Modeling and analysis of effective thermal conductivity of sandstone at high pressure and temperature using optimal artificial neural networks

Abstract

Abstract Thermal conductivity (TC) is among the most important characteristics of porous media for hydrocarbon reservoir thermal simulation and evaluating the efficiency of the thermal enhanced oil recovery process. In this study a two-layer artificial neural network (ANN) approach is proposed for estimating the effective TCs of dry and oil saturated sandstone at a wide range of environmental conditions. Temperature, pressure, porosity, bulk density of rock, fluid density and oil saturation are employed as independent variables for prediction of effective TCs of sandstone. Various types of ANN such as multi-layer perceptron (MLP), radial basis function, generalized regression and cascade-forward neural network have been examined and their predictive capabilities are compared.
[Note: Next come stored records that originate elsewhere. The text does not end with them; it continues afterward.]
A fitted model's guesses for materials that may not exist

[ML-r2SCAN] monoclinic FrMgVO4 [C2/m], (10-1) face, from the bulk band edges: ionization potential = 6.63 eV
[ML-r2SCAN] rhombohedral Li3Y3ZrSe8 [R-3m], (0001) face, from the bulk band edges: ionization potential = 4.74 eV
[ML-HSE06] orthorhombic SrY2Se4 [Cmcm], (100) face, from the bulk band edges: ionization potential = 5.77 eV
[ML-r2SCAN+rVV10] tetragonal K2MgTe4 [I-42d], (101) face, from the bulk band edges: ionization potential = 4.38 eV
[ML-HSE06] SnCO3 [R-3c], (02-21) surface, from the bulk band edges: ionization potential = 6.28 eV
[ML-r2SCAN] triclinic HfZr3O8 [P-1], (10-1) face, from the bulk band edges: ionization potential = 6.08 eV
[ML-r2SCAN] Ba3NiON2 [P4/mmm], (001) surface, from the bulk band edges: ionization potential = 1.97 eV
[ML-r2SCAN+rVV10] monoclinic Sr2TbInSe5 [C2/c], (11-1) face, from the bulk band edges (remark: 4f levels left out): ionization potential = 5.50 eV
[ML-HSE06] tetragonal Y2RhO6 [P42/mnm], (001) face, from the bulk band edges: ionization potential = 5.86 eV
[ML-r2SCAN] monoclinic Mg2CON2 [C2/c], (100) face, from the bulk band edges: ionization potential = 5.28 eV
[ML-r2SCAN] monoclinic bismuth antimonate [C2/c], (11-1) face, from the bulk band edges: ionization potential = 6.56 eV
[ML-r2SCAN] monoclinic C5H8O3S2 [P21/c], (100) face, from the bulk band edges: ionization potential = 5.24 eV
[ML-r2SCAN+U] BaCaCo4O7 [Pna21], (010) surface, from the bulk band edges: ionization potential = 4.96 eV
[ML-r2SCAN+rVV10] rhombohedral cesium hexafluoroarsenate [R-3], (14-50) face, from the bulk band edges: ionization potential = 9.82 eV
[ML-HSE06] tetragonal Cd16Te7Se2S7 [I4/m], (100) face, from the bulk band edges: ionization potential = 5.75 eV
[ML-r2SCAN] orthorhombic Ca3C3I2 [Cmcm], (100) face, from the bulk band edges: ionization potential = 4.39 eV
[ML-r2SCAN] rhombohedral barium hexafluorostannate [R-3m], (11-20) face, from the bulk band edges: ionization potential = 9.77 eV
[ML-HSE06] orthorhombic LaSc3Tl2Te4Se2O3 [Pca21], (010) face, from the bulk band edges: ionization potential = 5.11 eV
[ML-r2SCAN+rVV10] orthorhombic BiSbS4 [Ibca], (011) face, from the bulk band edges: ionization potential = 5.85 eV
[ML-r2SCAN+rVV10] Ba3As4 [Fdd2], (010) surface, from the bulk band edges: ionization potential = 3.24 eV
[ML-r2SCAN] rhombohedral Sc3IrO6 [R-3], (14-50) face, from the bulk band edges: ionization potential = 4.67 eV
[ML-HSE06] orthorhombic K2NiCl4 [Pnma], (100) face, from the bulk band edges: ionization potential = 7.00 eV
[ML-HSE06] Na2Li3Ho5S10 [Pnma], (100) surface, from the bulk band edges (remark: 4f levels left out): ionization potential = 5.86 eV
[ML-r2SCAN] K3Na3N2O8 [Pbcn], (010) surface, from the bulk band edges: ionization potential = 4.08 eV
[ML-HSE06] tetragonal MgCdS2 [I-42d], (110) face, from the bulk band edges: ionization potential = 7.00 eV
[ML-HSE06] rhombohedral Cs6SeI4 [R-3c], (11-20) face, from the bulk band edges: ionization potential = 3.92 eV
[ML-HSE06] trigonal TlAgTiF6 [P3], (10-12) face, from the bulk band edges: ionization potential = 8.07 eV
[ML-r2SCAN] monoclinic Sr2BaWO6 [P21/c], (10-1) face, from the bulk band edges: ionization potential = 5.37 eV
[ML-r2SCAN] orthorhombic CdGeAsP [I212121], (012) face, from the bulk band edges: ionization potential = 5.05 eV
[ML-r2SCAN] orthorhombic Mg8ZnN6 [Fmmm], (011) face, from the bulk band edges: ionization potential = 3.89 eV
[ML-r2SCAN] orthorhombic SiGeAs [Pnma], (010) face, from the bulk band edges: ionization potential = 4.94 eV
[ML-HSE06] HfTi2O6 [Cm], (010) surface, from the bulk band edges: ionization potential = 8.05 eV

Statistical errors analysis confirms that a two-layer MLP network with seven and 15 hidden neurons are optimal topologies for modeling of TC of oil saturated and dry sandstone, respectively. The predictive capabilities of the optimal MLP models are validated by conventional recommended correlation and a large number of experimental data which were collected from various literatures. The predicted effective TC values have a good agreement with the experimental TC data, i.e., an absolute average relative deviation percent of 2.73% and 3.81% for the overall experimental dataset of oil saturated and dry sandstone, respectively. The results justify the superiority of the optimal MLP networks over the other considered models in simulation of the experimental effective TCs of dry and oil saturated sandstones.